Rural Families and the Financial Crisis
- During 2005 and 2006, the height of the subprime lending boom, at least 9% of mortgages made to rural borrowers (those living outside a Metropolitan Statistical Area ) were subprime loans. Even in 2007, as subprime lending declined, 6.5% of loans made to rural borrowers were subprime loans. [McDash Online Core Database data (September 2009); Treasury analysis.]
- Borrowers who have subprime loans, including rural families, have come under severe stress during the recent financial crisis and are at high risk of foreclosure. 48.5% of outstanding subprime loans made in 2005 and 57.2% of such loans made in 2006 are in foreclosure or no payment has been received for 60 days or more. [McDash Online Core Database data (February 2010); Treasury analysis.]
- The rural homeownership rate declined from 74% in 2004 to 71% in 2007. [Federal Reserve, “Changes in U.S. Family Finances from 2004 to 2007: Evidence from the Survey of Consumer Finances,” (February 2009) (“SCF”)]
Rural Families Deserve Clear Rules and Strong Enforcement
Household Debt
- The debt ratio (the ratio of total debt to total assets) for rural households increased from 13% to 17% from 2001 to 2007. [SCF]
Credit Cards
- 45% of rural households carry a credit card balance, with a median balance of approximately $2,000. [SCF]
Mortgages
- 44% of rural households have mortgages and other debt secured by residential property, such as home equity lines of credit. The median amount owed is approximately $61,000. [SCF]
- The piles of forms needed for a regular mortgage can be overwhelming, and many brokers have taken advantage of that confusion to give borrowers loans they didn’t need or couldn’t afford.

____________

DIRECTIONS FOR THIS TASK:
According to the text on rural families and the financial crisis, what percentage of rural households carry a credit card balance?

____________

Relaxed structures from a DFT study of N on Ga's site in GaN (P63mc)

They can include metastable forms and reference structures, such as a clean host or a free molecule. Learned potentials proposed many of the starting structures, and made any amorphous part.

A periodic cell (Ga149N151, charge +2), relaxed in HSE06:
300
Lattice="15.9242 0 0 -7.9621 13.7908 0 0 0 15.534" pbc="T T T"
Ga -0.013 1.832 0.002
Ga 3.164 1.821 0.008
Ga 6.349 1.792 0.02
Ga 9.553 1.819 0.007
Ga 12.735 1.836 0.001
Ga -1.597 4.591 0.002
Ga 1.566 4.588 0.008
Ga 4.724 4.566 0.031
Ga 11.16 4.6 0.014
Ga -0.001 7.357 0.003
Ga 3.134 7.36 0.02
Ga 9.822 7.51 0.048
Ga 1.588 10.117 0.004
Ga 4.759 10.122 0.007
Ga 7.971 10.123 0.014
Ga -6.378 12.871 0.002
Ga -3.184 12.87 0.003
Ga 0.001 12.866 0.004
Ga 3.183 12.87 0
Ga 6.365 12.869 0.001
N 7.951 4.617 1.877
N 6.381 7.336 1.876
N -3.183 7.357 1.944
N 9.555 7.356 1.919
N -4.775 10.114 1.944
N -1.589 10.116 1.948
N -0.007 1.835 1.953
N 3.179 1.834 1.957
N 6.367 1.838 1.959
N 9.549 1.844 1.95
N 12.733 1.838 1.952
N -1.599 4.596 1.953
N 1.585 4.595 1.957
N 4.765 4.59 1.961
N 11.143 4.597 1.951
N 0.002 7.356 1.953
N 3.183 7.354 1.959
N 1.596 10.114 1.955
N 4.779 10.106 1.95
N 7.96 10.11 1.951
N -6.374 12.867 1.953
N -3.184 12.873 1.953
N 0.002 12.874 1.955
N 3.185 12.872 1.952
N 6.365 12.867 1.952
Ga 1.583 0.915 2.594
Ga 4.77 0.917 2.6
Ga 7.961 0.916 2.6
Ga 11.145 0.919 2.596
Ga 14.326 0.916 2.592
Ga -0.009 3.672 2.594
Ga 3.167 3.668 2.603
Ga 6.361 3.676 2.584
Ga 9.551 3.681 2.576
Ga 12.741 3.671 2.596
Ga -1.587 6.433 2.592
Ga 1.586 6.431 2.6
Ga 4.771 6.429 2.584
Ga 7.958 6.434 2.566
Ga 11.169 6.424 2.598
Ga -3.177 9.198 2.588
Ga 0.001 9.195 2.592
Ga 3.182 9.195 2.6
Ga 6.37 9.189 2.576
Ga 9.555 9.219 2.598
Ga -4.777 11.958 2.592
Ga -1.591 11.953 2.592
Ga 1.593 11.953 2.594
Ga 4.775 11.951 2.596
Ga 7.957 11.957 2.596
N 1.588 0.917 4.543
N 4.778 0.923 4.548
N 7.962 0.924 4.549
N 11.141 0.921 4.547
N 14.326 0.916 4.543
N -0.005 3.675 4.543
N 3.183 3.677 4.55
N 6.373 3.684 4.532
N 9.545 3.685 4.525
N 12.733 3.678 4.544
N -1.59 6.435 4.54
N 1.596 6.435 4.548
N 4.785 6.436 4.532
N 7.965 6.438 4.511
N 11.149 6.436 4.534
N -3.182 9.196 4.535
N 0.003 9.195 4.542
N 3.189 9.192 4.549
N 6.371 9.183 4.525
N 9.556 9.196 4.534
N 4.776 11.946 4.547
N 7.959 11.947 4.544
N -4.777 11.955 4.54
N -1.59 11.955 4.542
N 1.594 11.953 4.545
Ga -0.005 1.836 5.18
Ga 3.179 1.835 5.182
Ga 6.369 1.842 5.182
Ga 9.553 1.846 5.184
Ga 12.737 1.838 5.183
Ga -1.596 4.597 5.18
Ga 1.586 4.595 5.182
Ga 4.776 4.597 5.178
Ga 7.962 4.6 5.174
Ga 11.142 4.595 5.179
Ga -3.177 7.36 5.176
Ga 0.001 7.357 5.18
Ga 3.188 7.353 5.182
Ga 6.372 7.354 5.174
Ga 9.561 7.359 5.166
Ga -4.769 10.118 5.176
Ga -1.588 10.116 5.178
Ga 1.594 10.115 5.181
Ga 4.782 10.109 5.184
Ga 7.958 10.11 5.179
Ga -6.371 12.869 5.18
Ga -3.183 12.872 5.18
Ga 0.001 12.872 5.181
Ga 3.185 12.872 5.185
Ga 6.367 12.87 5.183
N -0.006 1.836 7.132
N 3.181 1.836 7.133
N 12.735 1.839 7.136
N 6.37 1.851 7.139
N 9.553 1.855 7.144
N -1.598 4.598 7.131
N 1.588 4.595 7.133
N 4.777 4.597 7.139
N 7.96 4.605 7.13
N 11.137 4.597 7.134
N 3.195 7.35 7.139
N 6.376 7.35 7.13
N -3.177 7.36 7.122
N 0.006 7.357 7.131
N 9.567 7.363 7.109
N -4.77 10.118 7.122
N -1.586 10.117 7.129
N 1.6 10.114 7.134
N 4.79 10.104 7.144
N 7.957 10.105 7.134
N -6.372 12.867 7.131
N -3.181 12.876 7.131
N 0.004 12.878 7.134
N 3.188 12.874 7.14
N 6.368 12.868 7.136
Ga 7.986 6.45 7.738
Ga 1.585 0.915 7.764
Ga 4.775 0.922 7.764
Ga 7.963 0.923 7.767
Ga 11.144 0.923 7.773
Ga 14.327 0.917 7.768
Ga -0.008 3.674 7.764
Ga 3.175 3.672 7.76
Ga 6.371 3.685 7.77
Ga 9.546 3.691 7.782
Ga 12.735 3.679 7.766
Ga -1.589 6.438 7.764
Ga 1.593 6.433 7.764
Ga 4.785 6.434 7.771
Ga 11.158 6.443 7.76
Ga -3.178 9.198 7.764
Ga 0.004 9.196 7.765
Ga 3.188 9.193 7.767
Ga 6.377 9.18 7.782
Ga 9.566 9.2 7.76
Ga 4.779 11.948 7.773
Ga 7.961 11.948 7.766
Ga -4.774 11.955 7.764
Ga -1.589 11.955 7.765
Ga 1.594 11.953 7.768
N 1.583 0.914 9.718
N 4.78 0.931 9.72
N 7.962 0.929 9.725
N 11.132 0.93 9.733
N 14.321 0.914 9.723
N -0.01 3.672 9.718
N 3.172 3.671 9.716
N 12.727 3.679 9.721
N -1.58 6.436 9.715
N 1.604 6.432 9.72
N 11.17 6.44 9.699
N 8.012 6.465 9.689
N -3.174 9.201 9.715
N 0.01 9.196 9.719
N 3.194 9.19 9.725
N 9.57 9.212 9.7
N 4.778 11.934 9.733
N 7.957 11.941 9.721
N -4.771 11.963 9.715
N -1.586 11.96 9.719
N 1.595 11.954 9.723
N 6.377 3.702 9.753
N 9.517 3.715 9.775
N 4.802 6.43 9.754
N 6.384 9.143 9.776
Ga 3.173 1.829 10.347
Ga 6.371 1.842 10.343
Ga -1.598 4.6 10.348
Ga 1.577 4.592 10.347
Ga 4.749 4.581 10.348
Ga 11.151 4.622 10.349
Ga 7.936 4.685 10.329
Ga 6.432 7.289 10.329
Ga 0.007 7.358 10.347
Ga 3.188 7.355 10.343
Ga 7.985 10.105 10.349
Ga -6.37 12.865 10.348
Ga -3.179 12.876 10.347
Ga -0.009 1.834 10.352
Ga 12.734 1.842 10.355
Ga 9.542 1.858 10.361
Ga -3.17 7.362 10.352
Ga 9.607 7.385 10.399
Ga -4.764 10.123 10.352
Ga -1.584 10.119 10.351
Ga 1.598 10.115 10.353
Ga 4.787 10.094 10.361
Ga 0.004 12.875 10.353
Ga 3.185 12.872 10.354
Ga 6.37 12.866 10.355
N -0.014 1.831 12.307
N 3.168 1.819 12.305
N 12.728 1.845 12.31
N 6.373 1.855 12.304
N 9.518 1.914 12.323
N -1.603 4.598 12.304
N 1.567 4.592 12.305
N 4.708 4.557 12.309
N 11.137 4.624 12.308
N -3.136 7.363 12.305
N 0.019 7.361 12.302
N 3.2 7.35 12.304
N 9.666 7.42 12.269
N 4.824 10.044 12.323
N -1.571 10.126 12.306
N 1.613 10.114 12.31
N 7.981 10.092 12.308
N -4.746 10.152 12.305
N -6.375 12.862 12.304
N -3.171 12.886 12.302
N 0.011 12.89 12.31
N 3.189 12.874 12.311
N 6.369 12.859 12.31
N 7.758 4.933 12.453
N 6.558 7.01 12.453
Ga 1.571 0.903 12.942
Ga 4.761 0.91 12.942
Ga 11.139 0.934 12.942
Ga 14.319 0.913 12.942
Ga -0.025 3.667 12.942
Ga 12.736 3.685 12.941
Ga -1.576 6.438 12.934
Ga 1.576 6.426 12.942
Ga 11.142 6.49 12.899
Ga -3.17 9.202 12.925
Ga 0.01 9.198 12.94
Ga 9.598 9.163 12.899
Ga 4.785 11.938 12.942
Ga 7.966 11.946 12.941
Ga -4.767 11.966 12.934
Ga -1.584 11.959 12.94
Ga 1.595 11.954 12.945
Ga 7.96 0.927 12.954
Ga 3.112 3.636 12.951
Ga 6.227 3.622 12.982
Ga 9.6 3.735 12.985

____________

RESULT OF THIS TASK:
45% of rural households carry a credit card balance.